Hi,
in a buffered acquisition you allocate a memory buffer in which the acquired data are directly stored at a rate (samples/second) you set by the scan rate.
The AI READ.VI reads a number of scans at once from the buffer and releases the space occupied for further acquired samples. Normally you read continously from the buffer (AI READ is in a while loop, therefore to avoid filling the buffer, the read rate must be higher than the write rate. Note that the read rate corresponds to the number of scans you read at each iteration multiplied the number of iterations/second.
In your example you have an acquisition at 100Hz, if you acquire only one channel, the buffer would fill after 10 seconds (when the buffer is full you get an error and the data will be overwr
itten). But as long as you are reading 10 samples at each loop iteration, if the while loop runs fast enough (more than 10 loops/second), you won't run-out of buffer space and the acquisition process will be stable.

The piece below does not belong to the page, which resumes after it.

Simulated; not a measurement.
{"formula": "CaAl2", "space_group": "Imma", "property": "optical response and colour of a metal", "method": {"name": "r²SCAN", "program": "dft", "known_error": "In our tests on 21 metals, its reflectance near 633 nm missed the measured one by 4 percentage points in the median, but by 19 to 28 in copper, TiN and AuAl₂, and in an earlier test by 38 in VN."}, "notes": ["The spectrum is that of independent particles, without local fields or spin–orbit coupling. The free electrons' damping isn't calculated, but taken as 0.1 eV. The transitions between bands are smeared by 0.1 eV, and their lifetimes, which would smooth peaks and dips, are left out.", "A reflectance is a flat surface's at normal incidence, and the colour is that of its mirror reflection in daylight. They and ε are means over polarisations. The film is free-standing and has that mean ε, and the sunlight is AM1.5G. The sphere is far smaller than the wavelength, and a value for a range is a mean over photon energy.", "The lowest plasmon is taken as the first energy at which ε₁ rises through zero with an ε₂ under 2, or under 5 if that zero is sharp. The strongest peak of energy loss can lie far higher. Over 8 eV ε₁ often grazes zero, so the plasmon can be many eV wide, and another zero could have counted. Its energy hasn't been tested against measurement."], "values": {"unscreened_plasma_energy_of_free_electrons_eV": 3.4, "least_unscreened_plasma_energy_over_polarisations_eV": 2.55, "polarisation_of_plasmon_and_onset": "along a", "lowest_plasmon_eV": 12.82, "interband_onset_eV": null, "reflectance_percent": {"450 nm": 63, "550 nm": 62, "633 nm": 57, "650 nm": 57}, "permittivity_at_633_nm": {"ε1": 6.4, "ε2": 31}, "interband_ε2": {"0.5 eV": 28, "0.75 eV": 33, "1 eV": 26, "1.25 eV": 27, "1.5 eV": 24, "2 eV": 31, "3 eV": 17, "5 eV": 3.9}, "colour_CIELAB": {"L*": 82, "a*": -2, "b*": -1, "C*": 3}, "sunlight_absorbed_by_an_opaque_piece_percent": 42, "daylight_through_a_10_nm_film_percent": 14, "width_of_hyperbolic_range_eV": 0.0, "absorption_of_a_small_sphere_in_water_um2_per_um3": {"400 to 700 nm": 11, "700 to 1350 nm": 4.4}, "mean_interband_ε2_from_800_to_2500_nm": 28}, "structure": {"cell": {"a": 4.626, "b": 7.455, "c": 7.868}, "sites": [["Ca", "4e", 0, 0.25, 0.0444], ["Al", "8h", 0, 0.0598, 0.6618]], "relaxed_in": "r²SCAN", "starting_structure": "a calculated one from the Alexandria database"}, "ground_state": {"method": "r²SCAN", "program": "dft", "energy_above_hull_meV_per_atom": 32, "magnetic_order": "none"}, "notes_on_the_results": {"notes": ["The free electrons' plasma energy is 3.40 eV (3.9 along a, 2.5 along b and 3.5 along c). The plasmon is given for light polarised along a, where the crystal conducts best. That polarisation's ε₁ first rises through zero at 1.00 eV, but with an ε₂ of 28 that is too damped to count as a plasmon. The lowest zero that is sharp, or has little loss, is the plasmon at 12.82 eV.", "Up to 8 eV, the mean ε₂ of the transitions between bands has local peaks of 33 at 0.8 eV and 32 at 2.1 eV. For light polarised along a, the ε₂ of the transitions between bands is already over 1 at 0.3 eV, the lowest energy that is looked at, so no onset is given. A clear window, in which it stays under 1 just above the plasmon, is looked for only where the plasmon lies under 5 eV.", "At 633 nm, depending on the polarisation, it reflects 54% along a, 56% along b and 63% along c, a contrast of 9 points.", "The absorption of a small sphere of it in water has no strong, clear peak between 0.5 and 5 eV, but rises to 130 μm² per μm³ by 5 eV. The sphere's plasmon needs ε₁ near −3.5 and a small ε₂.", "From 0.37 eV to 1.00 eV, ε₁ is negative for one polarisation and positive for another, and that is the widest of several such stretches. But to count as hyperbolic it has to be larger in size than ε₂ in both, and no such range is 0.05 eV wide. Within that stretch it comes nearest at 0.46 eV, where ε is −45 + 50i along a, 17 + 19i along b and −16 + 50i along c.", "The remaining notes are on the crystal's structure and ground state.", "The crystal lies 32 meV per atom above another structure of this formula, a measured one (COD 1010450) in space group Fd-3m."]}, "run_times": {"this_property": ["r²SCAN single point with independent-particle optics (6 atoms, 500 k-points, 250-point k-mesh for the optics, 66 bands, k·p interpolation between the k-points): 68 s on 4 vCPUs (Intel Xeon)."]}}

You can check the scan-backlog, this is the number of scans remained in the buffer after each read operation. If during acquisition this value is stable or better tends to zero, you are reading at a rate fast enough.
If you see the scan-backlog increase continously, you have to increase the read rate by increasing the number of scan to read at each iteration.
Another nice trick you can see in the LV example Cont Acq&Chart (buffered).vi; as you see the scan-backlog is compared to the control Scans to read, the higher is connected to the input of the AI READ; this avoids buffer filling.
I hope I was clear enough, if not just ask.